Huge crowds have spent the past three days throwing thousands of kilos of oranges at each other in a massive food fight.

The Battle of the Oranges dates to the early 1800s, when Napoleon’s troops had an iron grip on the town of Ivrea, which lies halfway between Turin and the port of Genoa.

The battle relives a civil uprising between the people of the town and the occupying troops after the death of the hated local tyrant Raineri di Biandrate.

The legend says Biandrate was beheaded after attempting to enforce his right of noblesse oblige against a miller’s daughter. The girl fought back and won, parading his head around the town for all to see and sparking an uprising.

The modern re-enactment has the miller’s daughter and Napoleon’s general refereeing the orange throwing to maintain fair play.

Town is a battlefield

The town becomes the battlefield with nine teams taking on the soldiers. Around the town are huge stacks of oranges imported from Sicily for the occasion, while the soldiers patrol the streets in horse and carts.

Onlookers who prefer not to take part are identified by their red hats – but donning the hat means no sneaky orange throwing.

The buildings are draped in nets to protect windows and battle commences.

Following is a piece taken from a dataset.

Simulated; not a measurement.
{"formula": "ScZrZn4", "space_group": "Immm", "property": "plasma frequency and Fermi velocity", "method": {"name": "r²SCAN", "program": "The DFT code and BoltzTraP2 26.3.1", "known_error": "In our tests on 28 metals, its plasma frequencies missed the measured ones by 13% in the median and were mostly too high, most of all in the magnets Fe and FeSn, at 1.7 and 2.6 times the measured."}, "notes": ["BoltzTraP2 interpolated the bands from 832 irreducible k-points. The sums over the Fermi surface are at 300 K, without spin–orbit coupling. The plasma frequency is Drude's, unscreened. All electrons are taken to have one mean free path λ, which isn't calculated. Correlations that make electrons heavier are left out."], "structure": {"cell": {"a": 4.298, "b": 6.377, "c": 7.462}, "sites": [["Sc", "2a", 0, 0, 0], ["Zr", "2d", 0.5, 0, 0.5], ["Zn", "8l", 0, 0.2413, 0.3329]], "relaxed_in": "r²SCAN", "starting_structure": "a calculated one from the Alexandria database"}, "values": {"plasma_frequency_eV": 4.32, "rms_fermi_velocity_1e5_m_per_s": 4.35, "resistivity_times_mean_free_path_1e-16_ohm_m2": 11.9, "lowest_plasma_frequency_eV": 3.94, "highest_plasma_frequency_eV": 4.91, "resistivity_times_mean_free_path_along_best_axis_1e-16_ohm_m2": 8.61, "resistivity_times_mean_free_path_along_worst_axis_1e-16_ohm_m2": 14.8}, "ground_state": {"method": "r²SCAN", "program": "dft", "energy_above_hull_meV_per_atom": 17, "magnetic_order": "none"}, "notes_on_the_results": {"notes": ["The plasma frequency is 4.91 eV along b, 4.06 along c and 3.94 along a, with a root mean square of 4.32. On their own k-mesh, these sums have 0.64 states per eV and atom at the Fermi level.", "The resistivity times λ is 8.61 × 10⁻¹⁶ Ω m² along b, 14.6 along c and 14.8 along a, with a harmonic mean of 11.9."]}, "run_times": {"this_property": ["r²SCAN single point with band energies (6 atoms, 500 k-points, bands at 120 k-points): 16 s on 4 vCPUs (AMD EPYC).", "r²SCAN single point with band energies, 4 runs (6 atoms, 500 k-points): from 9 s (bands at 320 k-points) to 14 s (bands at 832 k-points) on 16 vCPUs (AMD EPYC), summing to 41 s.", "BoltzTraP2, band interpolation and Boltzmann transport, 3 runs (6 atoms, 4 bands): from 5 s (120 irreducible k-points) to 6 s (832 irreducible k-points) on 4 vCPUs (AMD EPYC), summing to 17 s.", "Together these used 13 vCPU-minutes."]}}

The fight ends on Shrove Tuesday.

Other events celebrating Shrove Tuesday include the Mardi Gras carnivals in the US city of New Orleans.

What does ‘Shrove’ mean

Mardi Gras – or Fat Tuesday – is celebrated by thousands of tourists who go to the city to watch the parades and party.

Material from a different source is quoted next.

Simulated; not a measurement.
{"formula": "Na2(SH)Br", "space_group": "P2_1/m", "property": "effective masses", "method": {"name": "r²SCAN without spin–orbit coupling or phonons, as the bare bands' conductivity masses, averaged over each edge's carriers at 300 K", "program": "The DFT code and BoltzTraP2 26.3.1", "known_error": "In our tests against HSE06 with spin–orbit coupling, r²SCAN's mean masses were 8% off for the electrons of 12 semiconductors and 13% off for the holes of nine, which were mostly too light."}, "notes": ["A carrier's mass is the harmonic mean over directions.", "The distance to the next band is the least at one k-point, among the states within 0.1 eV of the edge.", "Values are capped at 50 mₑ. A heavier mass is only rough, and the interpolation's noise can make it far too light.", "Coordinates of k are in the reciprocal axes of the conventional cell.", "The remaining notes are on the crystal's structure and ground state.", "The gap in r²SCAN is typically 20 to 30% too narrow, by our tests."], "values": {"electron_mass_mₑ": 0.36, "electron_masses_by_direction_mₑ": {"at 8° from [101]": 0.37, "across that direction": 0.35}, "electron_density_of_states_mass_mₑ": 0.35, "effective_density_of_conduction_states_at_300_K_per_cm3": 5.2e+18, "conduction_bottom_at": "Γ", "distance_to_the_next_conduction_band_eV": 1.34, "hole_mass_mₑ": 1.9, "hole_masses_by_direction_mₑ": {"along b": 0.74, "along a": 4.5, "normal to the ab plane": "over 50"}, "hole_density_of_states_mass_mₑ": 3.5, "effective_density_of_valence_states_at_300_K_per_cm3": 1.7e+20, "valence_top_at": "zone-boundary point k = (0, 0, 0.5)", "distance_to_the_next_valence_band_eV": 0.22}, "structure": {"cell": {"a": 5.958, "b": 4.324, "c": 8.11, "beta": 96.34}, "sites": [["Na", "2e", 0.2146, 0.25, 0.3639], ["Na", "2e", 0.2643, 0.25, 0.8943], ["H", "2e", 0.6212, 0.25, 0.7403], ["S", "2e", 0.7697, 0.25, 0.8779], ["Br", "2e", 0.7278, 0.25, 0.3748]], "relaxed_in": "r²SCAN", "starting_structure": "a calculated one from the Alexandria database"}, "ground_state": {"method": "r²SCAN", "program": "dft", "energy_above_hull_meV_per_atom": 5, "magnetic_order": "none"}, "notes_on_the_results": {"notes": ["Holes, whose edge lies at the zone-boundary point k = (0, 0, 0.5): 0.74 mₑ along b, 4.45 along a and 60 normal to the ab plane, with a harmonic mean of 1.87. Their density-of-states mass, with all bands and valleys, is 3.51 mₑ. At the edge's own wavevector, the next band lies 0.44 eV lower. Among the states within 0.1 eV of the edge, that vertical distance falls to about 0.22 eV."]}, "run_times": {"this_property": ["r²SCAN single point with band energies, 2 runs (10 atoms, 48 k-points): 6 s (bands at 41 k-points) and 7 s (bands at 77 k-points) on 4 vCPUs (AMD EPYC).", "r²SCAN single point with band energies, 4 runs (10 atoms, 48 k-points): from 6 s (bands at 188 k-points) to 11 s (bands at 320 k-points) on 16 vCPUs (Intel Xeon), summing to 33 s.", "BoltzTraP2, band interpolation and Boltzmann transport (10 atoms, 4 bands, 536 irreducible k-points): 31 s on 4 vCPUs (AMD EPYC).", "Together these used 12 vCPU-minutes."]}}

In the Commonwealth, Shrove Tuesday is called Pancake Day.

All the festivals have one thing in common – they celebrations and feasts that precede Lent in the Christian calendar and the run up to Easter. The tradition was to use up any stocks of eggs, flour and milk in the kitchen to prepare for fasting during Lent.

In England, people visited church to confess their sins on Shrove Tuesday. ‘Shrove’ is an old English word derived from the verb ‘to shrive’, which means asking for absolution of sin. Someone who is ‘shrove of sin’ has been absolved.